Once in a blue moon, we might be treated to a Coca Cola instead of Kool-Aid on Saturday evening when we had company. Mom would bring home a six-pack of Coke from the store, not in liter bottles or even 16-ounce bottles, but rather in the standard 6-ounce bottles, in glass no less! Each precious bottle had to be shared with at least one sibling (if not two) and poured over ice to make it go further. That one little six-pack would serve all seven of us kids, plus Mom & Dad and perhaps four to six guests.

One Sunday we went to visit some cousins on another farm. In the late afternoon when it was time for “lunch” (which was defined as a snack in mid-morning, mid-afternoon or evening), we kids received the ultimate treat: one whole bottle of Coke (6-ounce, of course) for each of us, with a soda straw! Life was so simple then that I relished experiencing three complete burps instead of the customary single and ineffectual burp from a small glass of Coke with ice.

A staple when I was growing up was Kool-Aid, which was a fruit-flavored beverage powder to which you normally added a cup of sugar and two quarts of water. It was very cheap at five cents or less per packet and easy to have on hand. My favorite was always cherry, but we also had grape, orange, lemon and a few other flavors. Sometimes we would get a bit more creative with the Kool-Aid and add a sliced orange or freeze cherries inside the ice cubes. Once, we even added club soda instead of water to make our own soda. Martha Stewart would have been so proud!

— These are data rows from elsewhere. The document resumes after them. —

Machine-learning estimates, not calculations

ML-estimated HSE06 gives a complex of substitutional Mo on the Ga sublattice and the Ga vacancy in β-Ga2O3 (remark: shallow levels aren't counted) a ε(-1/-2) above the valence band maximum of 2.91 eV. ML-estimated HSE06 predicts that tin on the silicon site paired with a K_i interstitial in alpha-quartz SiO2 (remark: shallow levels aren't counted) has a transition level above valence band (+1/-1) of 4.98 eV. surrogate HSE06 gives C at a site normally held by Al adjacent to a single Na interstitial in α-Al2O3 (remark: shallow levels aren't counted) a transition level above valence band (+2/+1) of 4.33 eV. estimated HSE06 hybrid DFT predicts that the complex formed by a vanadium interstitial defect and the titanium self-interstitial in rutile TiO2 (remark: shallow levels aren't counted) has a (3+/4+) defect level above the top of the valence band of 2.69 eV. ML-estimated HSE06 gives substitutional In on the Hf site with La at a site normally held by Hf as its nearest neighbour in monoclinic HfO2 (remark: shallow levels aren't counted) a thermodynamic charge transition level (0/-2) from the valence band of 1.31 eV. estimated HSE06 gives the Sn-on-B substitution and the Sc_B substitutional defect side by side in h-BN in P63/mmc (remark: shallow levels aren't counted) a E(+1/-1) − E_VBM of 3.35 eV. surrogate HSE06 predicts that the nearest-neighbour configuration of substitutional Si on the Zr site and Ba occupying one Zr site in monoclinic ZrO2 (remark: shallow levels aren't counted) has a E(0/-2) − E_VBM of 1.89 eV. ML-estimated HSE06 gives Y substituting for Ca beside Ti in place of one Ca atom in CaF2 in Fm-3m (remark: shallow levels aren't counted) a thermodynamic +3/+2 level above the valence band of 3.92 eV. ML-HSE06 gives the As_N-Cl_i pair in wurtzite GaN (remark: shallow levels aren't counted) a +1/0 level relative to the VBM of 2.44 eV. ML-HSE06 predicts that a single Si vacancy paired with one Ga atom in place of a host Si atom at nearest-neighbour distance in β-Si3N4 (remark: shallow levels aren't counted) has an energy of the -3/-4 transition above the valence band top of 3.52 eV. ML-predicted HSE06 predicts that a complex of Cd in place of one Be atom and substitutional F on the O sublattice in wurtzite BeO (remark: shallow levels aren't counted) has a +1/-1 level, VBM-referenced of 6.69 eV. ML-HSE06 predicts that B on La's site next to Si on La's site in rhombohedral LaAlO3 (remark: shallow levels aren't counted) has a -1/-3 level, VBM-referenced of 4.66 eV. estimated HSE06 predicts that C on the La sublattice next to the Sr-on-La substitution in A-La2O3 (remark: shallow levels aren't counted) has a +2/+1 thermodynamic level (from VBM) of 0.71 eV. ML-HSE06 predicts that a Li atom at an interstitial site beside the Al vacancy in wurtzite AlN in P63mc (remark: shallow levels aren't counted) has a ε(-1/-2) above the valence band maximum of 2.16 eV. ML-HSE06 predicts that P occupying one O site next to an extra Cl atom between lattice sites in bixbyite In2O3 in Ia-3 (remark: shallow levels aren't counted) has a (+4/+2) level measured from the valence band maximum of 1.31 eV. ML-estimated HSE06 predicts that Se on the C site next to Zr in place of one C atom in cubic diamond (C) (remark: shallow levels aren't counted) has a +2/+1 ionization level above the VBM of 2.51 eV.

Surrogate-model predictions

Formula & Theory & Remark & Work of separation [J/m^2] \\
\hline
Li2CN2(100) [I4/mmm]/SnO2(110) [P42/mnm] & ML-predicted r2SCAN+rVV10 & - & 1.17 \\
P63/mmc Be(0001) on F-43m CdTe(111)B & ML-predicted r2SCAN+rVV10 & this method failed a lab check: work of separation & 0.56 \\
Pm-3m TaIr3(100) on R-3m MoB2(10-14) & ML-predicted r2SCAN+rVV10 & - & 4.68 \\
W(100) [Im-3m]/Co2MnSi(110) [Fm-3m] & ML-predicted r2SCAN+rVV10 & - & 5.03 \\
BaZrO3(110) [Pm-3m]/HfO2(11-1) [P21/c] & ML-predicted r2SCAN+rVV10 & - & 2.1 \\
I4/mmm TiAl3(101) on Pnma MoO3(100) & ML-predicted r2SCAN+rVV10 & this method failed a lab check: work of separation & 2.88 \\
NbAu2(10-10) [P6/mmm]/SnNb2O6(100) [C2/c] & ML-predicted r2SCAN+rVV10 & this method failed a lab check: work of separation & 2.65 \\
P63/mmc TiSe(10-10) on Fm-3m NbN(100) & ML-predicted r2SCAN+rVV10 & - & 0.97 \\
Si3Ge(112) [P-4m2] [diamond structure (110)]/La2Hf2O7(110) [Fd-3m] & ML-predicted r2SCAN+rVV10 & - & 1.28 \\
Fd-3m C(110) on Pm-3m BaSnO3(110) & ML-predicted r2SCAN+rVV10 & - & 2.39 \\
Fm-3m InTe(111) on I41/a CaWO4(001) & ML-predicted r2SCAN+rVV10 & this method failed a lab check: work of separation & 0.37 \\
YMg(110) [Pm-3m]/BaCO3(001) [Pnma] & ML-predicted r2SCAN+rVV10 & this method failed a lab check: work of separation & 1 \\
AlN(10-10) [P63mc]/MgWO4(010) [P2/c] & ML-predicted r2SCAN+rVV10 & - & 1.95 \\
ZrIr3(111) [Pm-3m]/Mo5Ge3(110) [I4/mcm] & ML-predicted r2SCAN+rVV10 & - & 4.61 \\
P63/mmc WB2(0001) on Fm-3m PrN(100) & ML-predicted r2SCAN+rVV10 & this method failed a lab check: work of separation & 2.82 \\
PdSb2(111) [Pa-3]/NbAu2(10-10) [P6/mmm] & ML-predicted r2SCAN+rVV10 & - & 3.22 \\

One summer we decided to make our own root beer soda and bottle it ourselves. I don’t remember the exact process, but we carefully blended the root beer syrup extract with water and other ingredients. We washed, scrubbed and sterilized old bottles, then lovingly filled each of them with exactly the right amount of soda. We used a manual capper to seal a bottle cap onto each bottle and stored them neatly in the cool cellar. Now all we had to do was wait until our tasty brew was ready to drink.

Some days [weeks?] later, we heard a muffled noise from the basement. As we ran down the stairs, we heard more popping and crashing. The corner section of the cellar where we had so carefully stored our root beer bottles was now an oozing disarray of glass, bottle caps and syrupy soda. Our much anticipated fizzy root beer had morphed into a fizzled mess instead. Oh well, back to the Kool-Aid.